I want a project with a bit more structure than a single file. And I want to share and reuse pieces between multiple projects rather than writing everything from scratch every time. Again, that's the low-level functionality, but where is the workflow tooling that actually builds on that to let you do day-to-day things in a standardised way?
> I'm not sure what else you want? Your RDMS of choice maintains a list similar to a package.json containing dependencies and their versions, and you can interract with either that list directly, or with RDMS-specific commands similar to "npm install react".

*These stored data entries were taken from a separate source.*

Calculated properties

Within GGA-PBE, NaVOH3 (P-1) (remark: not the ground state) is found to have a net magnetic moment of 0.2 μB per atom.

CrNbO4 (Cmcm) (on the lattice of CrVO4) was studied in GGA-PBE, where its net magnetic moment equals 0.5 μB per atom.

the tungsten titanium vanadium oxide W2TiVO8 (Immm) (-2.4% biaxial strain parallel to (001)) was studied in HSE (remark: not the ground state), where its net magnetic moment equals 0.2 μB per atom.

A two-dimensional crystal of cobalt bromide CoBr2 was studied in HSE, where its net magnetic moment equals 1.0 μB per atom.

intermetallic RhCu (Pmma) was studied in GGA-PBE, where its net magnetic moment equals 0.4 μB per atom.

Within r²SCAN, the bismuth ruthenium aluminum oxide Bi2RuAlO6 (I4/m) is found to have a net magnetic moment of 0.1 μB per atom.

spinel CuGa2O4 (Fd-3m) was studied in GGA-PBE, where its net magnetic moment equals 0.1 μB per atom.

Within GGA-PBE, gamma′-TiCo3 is found to have a net magnetic moment of 0.7 μB per atom.

Hf3Ni4Ge2Si2 (Immm) was studied in GGA-PBE, where its net magnetic moment equals 0.0 μB per atom.

Within vdW-DF-C09, H2NiO2 (P-3m1) (+1.5% biaxial strain in the (0001) plane) is found to have a net magnetic moment of 0.4 μB per atom.

Within PBE+U, the strontium cobalt iridium oxide SrCo3Ir4O12 (Im-3) is found to have a net magnetic moment of 0.3 μB per atom.

Within optB86b-vdW, intermetallic ScMn6Sn6 (P6/mmm) (↑↓↑↓ spin stacking of (10-11) planes) is found to have a net magnetic moment of 0.0 μB per atom.

Within GGA-PBE, intermetallic Ni2Cd6Zn5 (I-43m) is found to have a net magnetic moment of 0.0 μB per atom.

intermetallic MnFeNi6 (P4/mmm) was studied in DFT-LDA, where its net magnetic moment equals 1.1 μB per atom.

Within GGA-PBEsol, the vanadium tantalum niobium oxide V2TaNbO8 (C2/m) is found to have a net magnetic moment of 0.3 μB per atom.

Within r²SCAN, CoNi3Ag2Sn2 (Pm) is found to have a net magnetic moment of 0.3 μB per atom.

Co4InBi (P-6m2) was studied in r²SCAN, where its net magnetic moment equals 0.9 μB per atom.

intermetallic PtNi2Cu (P-6m2) was studied in GGA-PBE, where its net magnetic moment equals 0.3 μB per atom.

Within GGA-PBE, CsMnBi (P4/nmm) is found to have a net magnetic moment of 0.0 μB per atom.

Within GGA-PBEsol, intermetallic MnFeCo6 (P4/mmm) (3 GPa) is found to have a net magnetic moment of 0.7 μB per atom.

C14 ZrFe2 (P6_3/mmc) (4.5 GPa) was studied in LDA (VWN), where its net magnetic moment equals 0.9 μB per atom. When ZrFe2 (cubic Laves, Fd-3m) at ambient pressure is measured, the saturation moment per atom is 1.04 μB (polycrystal, 4.2 K, saturation magnetization).

intermetallic SrMnBi2 (I-4m2) (+1.5% strain applied along the [110] axis) was studied in r²SCAN, where its net magnetic moment equals 0.0 μB per atom.

Within revPBE, YMn2Sb2 (P-3m1) is found to have a net magnetic moment of 0.0 μB per atom.

Within PBE+U, the tin iron fluoride SnFe2F6 (P4_2/mnm) is found to have a net magnetic moment of 0.0 μB per atom.

Within revPBE, LiFeF3 (P213) is found to have a net magnetic moment of 0.8 μB per atom.

Within optB88-vdW, intermetallic TiCd2 (P6_3/mmc) is found to have a net magnetic moment of 0.5 μB per atom.

the cobalt titanium oxide CoTiO3 (R-3) (+1.5% biaxial strain parallel to (10-10)) was studied in GGA-PBE, where its net magnetic moment equals 0.6 μB per atom.

Within GGA-PBEsol, CrFePt2 (Pmmm) is found to have a net magnetic moment of 0.0 μB per atom.

the manganese iron boride MnFe3B4 (Pm) (+1% biaxial strain parallel to (001)) was studied in GGA-PBE, where its net magnetic moment equals 0.7 μB per atom.

Cr2O3 (R-3c) was studied in TASK, where its net magnetic moment equals 0.0 μB per atom.

Within r²SCAN, intermetallic Ni3Al2 (P4/mmm) (+2.25% biaxial strain parallel to (001)) is found to have a net magnetic moment of 0.1 μB per atom.

Within PBE+U, the gadolinium iron carbide GdFe12C6 (R-3m) is found to have a net magnetic moment of 0.4 μB per atom.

First-principles data

Formula	Space group	System	observed	Method	Result
tetragonal Bi<sub>4</sub>Ge<sub>3</sub>O<sub>12</sub>	I4/mmm	+3% [110] uniaxial strain	unstrained Bi4Ge3O12 (I-43d): density = 7.1 g/cm³ (single crystal)	r²SCAN+D3(BJ)	lattice parameter a 3.761 Å; c 32.10 Å; ρ 9.115 g/cc; mean nearest-neighbour distance 2.003 Å; smallest first-neighbour distance of oxygen 1.743 Å; maximum first-shell bond length around oxygen 2.280 Å
PtHgF6	R-3, No. 148	uniaxial strain ε = +0.8% along [0001]	-	HSE06	calculated band gap 3.67 eV
rhombohedral Zr<sub>3</sub>O	R-3c	biaxially strained by +3% in the (11-20) plane, cell otherwise fixed	-	HSE06	DOS within ~0.2 eV of E<sub>F</sub> 0.278 states/eV per atom; E<sub>strain</sub> 30.99 meV atom⁻¹; average in-plane stress (σ<sub>xx</sub> + σ<sub>yy</sub>)/2 (tensile > 0) 8.626 GPa
NiAgMn3	Cm	-	-	PBEsol	ρ 8.167 g/cc; mean nearest-neighbour distance 2.492 Å; lattice parameter a 9.418 Å; b-axis lattice constant 2.934 Å; c 6.608 Å; angle between the a and c axes of the conventional cell 132.4 °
Simulation summary

Within HSE06, PtSe₂ (space group Pbca, no. 61) is found to have a calculated electronic band gap of a single layer of 2.49 eV. Within r2SCAN+rVV10, Tl₈NpS₆ (space group R3̄, no. 148) is found to have a calculated electronic band gap of a single layer of 1.23 eV and a calculated minimum vertical band gap of the free-standing layer of 1.24 eV. Cu₂ZrBr₆ (space group R3̄, no. 148) was studied in r2SCAN+rVV10, where its calculated electronic band gap of a single layer equals 1.48 eV and its calculated minimum vertical band gap of the free-standing layer equals 1.61 eV. CuC5O2N2H3Br (space group Pmc21) was studied in r2SCAN+rVV10, where its calculated electronic band gap of a single layer equals 0.00 eV and its calculated band gap of the insulating spin channel in the monolayer equals 1.78 eV. ordered Zr₀.₅Ti₀.₅S₂ (space group C2/m, no. 12) was studied in HSE06, where its calculated electronic band gap of a single layer equals 1.25 eV. Within HSE06, CoBr₂ (space group P3̄m1, no. 164) is found to have a calculated electronic band gap of a single layer of 3.53 eV. Within HSE06, AlS (space group P63/mmc) is found to have a calculated electronic band gap of a single layer of 2.82 eV. Mn₂PdO₆ (space group C2/m, no. 12) was studied in HSE06, where its calculated electronic band gap of a single layer equals 3.63 eV.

First-principles data

formula & symmetry & system & functional & remark & result \\
\hline
tetragonal CaTiO$_{3}$ & I4/mcm & - & r2SCAN+D3(BJ) & doubtful & conduction-band effective mass 0.83 m0 \\
trigonal HfWSi$_{2}$C$_{4}$ & P3m1 & ordered P3m1 structure with 20% unlike-atom pairs & DFT-r2SCAN & - & lattice parameter along the a axis 3.208 Å; lattice constant c 11.02 Å; density 7.883 g/cm3; average distance from each atom to its closest neighbor 1.954 Å \\
monoclinic Pd$_{6}$Au$_{5}$In & P2/m & - & DFT-PBEsol & without LO-TO splitting & maximum zone-center phonon frequency (no LO-TO splitting) 195 cm⁻¹ \\
orthorhombic SnPtSe$_{4}$ & Imma & - & DFT-PBEsol & doubtful: the gap is so narrow that the bands may be inverted & hole effective mass m$_{h}$* harmonically averaged over directions 0.481 m0 \\
hexagonal Pt$_{5}$Cu & P-6m2 & - & DFT-r2SCAN & - & formation energy from the elements -0.02 eV/atom \\
monoclinic C$_{6}$H$_{6}$Se$_{6}$ & P2$_{1}$/c & - & HSE06+D3(BJ) & - & computed E$_{g}$ 2.91 eV \\
rhombohedral CrRuIrGa & R3m & +2% axial strain in the [1-100] direction & DFT-PBEsol & - & atomic volume 13.4 Å³ per atom \\
rhombohedral CdFe$_{3}$O$_{4}$ & R-3m & - & LDA+U & - & computed E$_{g}$ 0.00 eV \\
triclinic ordered Mg$_{1.5}$Zn$_{0.5}$AlPN$_{4}$ & P1 & - & DFT-PBEsol & without LO-TO splitting & maximum zone-center phonon frequency (no LO-TO splitting) 936 cm⁻¹ \\
orthorhombic Pb$_{3}$SiSe & Imma & - & DFT-HSE06 & - & computed E$_{g}$ 0.00 eV \\
orthorhombic ordered In$_{0.5}$Al$_{0.5}$P$_{0.5}$Sb$_{0.5}$ & P222$_{1}$ & - & DFT-HSE06 & - & computed E$_{g}$ 0.93 eV \\
trigonal Cu$_{2}$Al$_{3}$ & P-3m1 & ε = +2.4% along [1-100], all other strain components zero & SCAN & - & computed E$_{g}$ 0.00 eV \\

What? Where? You linked to a list for postgresql that literally has 12 packages available, total (I'm pretty sure I've published more packages than that in Maven central myself).
> If you open a java file, are you allowed to write arbitrary code wherever you want?
Not quite, but I can select any subexpression of an expression almost anywhere and pull it out into either a local variable or a function - usually by doing nothing more than hitting a key combo in my IDE. I haven't found anything like that for SQL.
To be fair, a lot of those tools have that one weird caveat you need to know, and are also strongly dependent on your dialect.
For example there's an aggregate function in DB/2, LISTAGG, that joins strings... the caveat being that if they get too long, the query blows up. It's in OracleSQL too, which has a syntax where you can tell it to truncate the string.
SELECT, INSERT, UPDATE, DELETE work more or less the same whether you're on MariaDB, Postgres, DB/2, OracleSQL, etc.
As opposed to the dizzying array of ORMs that all have multiple caveats you need to know and utterly incompatible in fundamental ways between each other?
Folks go on about how they're "stuck" with a single dialect of SQL but completely ignore how utterly impossible it is to switch ORMs without a full app rewrite. And ORMs are all language-specific, so if you have two different app clients in different languages, you can't always share even basic API access patterns.
Got a Java Spring app alongside a Django app? Good luck!
Where a CTE or LATERAL join or RETURNING clause would simplify processing immensely or (better yet) remove the possibility of inconsistent data making its way into the data set, ORMs are largely limited to simplistic mappings between basic tables and views to predefined object definitions. Even worse when the ORM is creating the tables.
SQL is at its heart a transformation language as well as a data extraction tool. ORMs largely ignore these facets to the point where most developers don't even realize anything exists in SQL beyond the basic INSERT/SELECT/UPDATE/DELETE.
Pivot tables. Temporal queries. CUBE/ROLLUP. Window functions. Set-returning functions. Materialized views. Foreign tables. JSON processing. Date processing. Exclusion constraints. Types like ranges, intervals, domains. Row-level security. MERGE.
It's like owning a full working tool shed but hiring someone to hand you just the one hammer, screwdriver, and hacksaw and convincing you it's enough. Folks go their whole careers without knowing they had a full size table saw, router, sander, and array of wedges just a few meters away.